What is expected: According to the passage on the LP and PF instructional designs, over how many periods did the cycle of lecture, practice/homework, and feedback repeat itself?

Passage:
**********
The 38 students in the LP class were involved in teacher-led lectures guided by the course workbook. The teacher introduced a concept (e.g., speed) to the class, worked through some examples, encouraged students to ask questions, following which students solved problems for practice. The teacher then discussed the solutions with the class. For homework, students were asked to continue with the workbook problems. Note that the worked-out examples and practice problems were typically well-structured problems with fully-specified parameters, prescriptive representations, predictive sets of solution strategies and solution paths, often leading to a single correct answer (see Appendix 2 for examples). The well-structured problems ranged from simple to moderately difficult. This cycle of lecture, practice/homework, and feedback then repeated itself over the course of seven periods (see Table 1). Students worked independently most of the time although some problems were solved collaboratively.

In short, the LP condition represented a design that was highly structured from the beginning. The major design elements of the LP instructional design were: individual work, scaffolded solving of well-structured problems, and a high level of structure throughout the instructional cycle in the form of teacher-led lectures, proximal feedback, and regular practice, both in-class and for homework (Puntambekar and Hübscher 2005). The PF condition represented a design that delayed structure (in the form of the consolidation lecture) up until students had completed two complex problem scenarios and the corresponding what-if extension problems *without* any instructional facilitation, support structures, or scaffolds. In contrast, therefore, the major design elements of the PF instructional design were: collaborative work, unscaffolded solving of complex problem scenarios designed for persistence, and a delay of structure.

It was hypothesized that as long as students persisted in the problem-solving process, they were not only likely to try different ways of representing the problems but also develop a diversity of qualitative as well as quantitative methods for solving the problems. Based on past research, I did not expect students, who were novices with respect to the targeted content of rate and speed, to use the most effective representations and domain-specific methods for solving the problems nor did I expect them to be successful in their problem-solving efforts (Chi et al. 1981; Hardiman et al. 1989; Kirschner et al. 2006; Kohl et al. 2007). However, based on past research on PF (Kapur 2008; Kapur and Kinzer 2009), I believed that there would be a hidden efficacy in students’ persistent exploration of the problem and solution spaces for representations and methods for solving the problem even though the exploration may not necessarily result in performance success in the shorter term. There are at least two reasons for this efficacy. First, students often do not have the necessary prior knowledge differentiation to be able to discern and understand the affordances of domain-specific representations and methods during direct instruction (e.g., Amit and Fried 2005; Even 1998; Schwartz and Martin 2004; for a similar argument applied to perceptual learning, see Garner 1974; Gibson and Gibson 1955). The PF condition was one way of designing for knowledge differentiation by providing opportunities for students to develop structures—concepts, representations, and methods—for solving complex problems. Second, when concepts, representations, and methods are presented in a well-assembled, structured manner during direct instruction, students may not understand why those concepts, representations, and methods are assembled or structured in the way that they are (Anderson 2000; Chi et al. 1988; Schwartz and Bransford 1998). Again, the PF condition was one way of designing for knowledge assembly by providing structure (in the form of a consolidation lecture) but only after students had persisted sufficiently in problem solving.
**********
Data excerpts:
| formula | space group | case | functional | remark | result | measured |
|---|---|---|---|---|---|---|
| Ba2PF | R-3m | - | r2SCAN+rVV10 | - | volume 28.1 Å³/atom | - |
| Ba2OsO6 | P-3m1 | - | r2SCAN meta-GGA | - | elongation of the equilibrium shape 1; flatness of the equilibrium shape 1.4; share of the equilibrium shape on its main form of face 49 %; mean surface energy of the equilibrium shape 0.55 J/m²; formation energy of a 5 nm particle -2.058 eV per atom; sphericity of the equilibrium shape 0.90 | - |
| CuBS2 | P21/c | H_{i} defect | the study of a defect (r2SCAN+rVV10, against HSE06's band edges) | - | formation energy of interstitial H⁺ at the valence-band top 0.53 eV; defect's formation energy in mid-gap, under the growth that favours it 0.69 eV | - |
| MgRh2Ga | P63/mmc | - | r2SCAN meta-GGA | - | density 7.93 g/cm³; energy above competing phases 273 meV/atom; cohesive energy 4.32 eV/atom; states at Fermi level 0.79 per eV per atom | - |
| NaTi12B6O6N6 | P-62m | - | r2SCAN meta-GGA | - | formation energy -2.05 eV/atom | - |
| Ti5Fe2Ru8Sn2Si3 | C2/m | - | mBJ | - | calculated excess of the least direct gap over the band gap in mBJ 0.11 eV | - |
| HfTi2Ru3 | P-3m1 | - | r2SCAN meta-GGA | - | magnetic moment 0.00 μB/atom | - |
| Ca5Sn2 | Cccm | - | HSE06 hybrid DFT | - | calculated least direct gap 0.48 eV; calculated band gap with spin-orbit coupling 0.09 eV | - |
| ZnIn2GeN4 | Pc | - | HSE06 hybrid DFT | - | calculated least direct gap 1.63 eV; calculated band gap with spin-orbit coupling 1.63 eV | - |
| MoNi20Zn2B6 | Fm-3m | (111) facet | r2SCAN meta-GGA | - | adsorption energy of whole H2O in r2SCAN -0.74 eV | - |
| CsGaAl2As2Te2 | I-4m2 | (001) facet | band alignment in G0W0 (on r2SCAN's bands) | - | ionisation energy by G0W0 2.06 eV; electron affinity by G0W0 -0.21 eV | - |
| SnP4O11 | C2/m | - | r2SCAN+rVV10 | - | hole self-trapping energy 1.23 eV; depth of the self-trapped hole's level 2.70 eV | - |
**********
Solution to this exercise: Seven periods.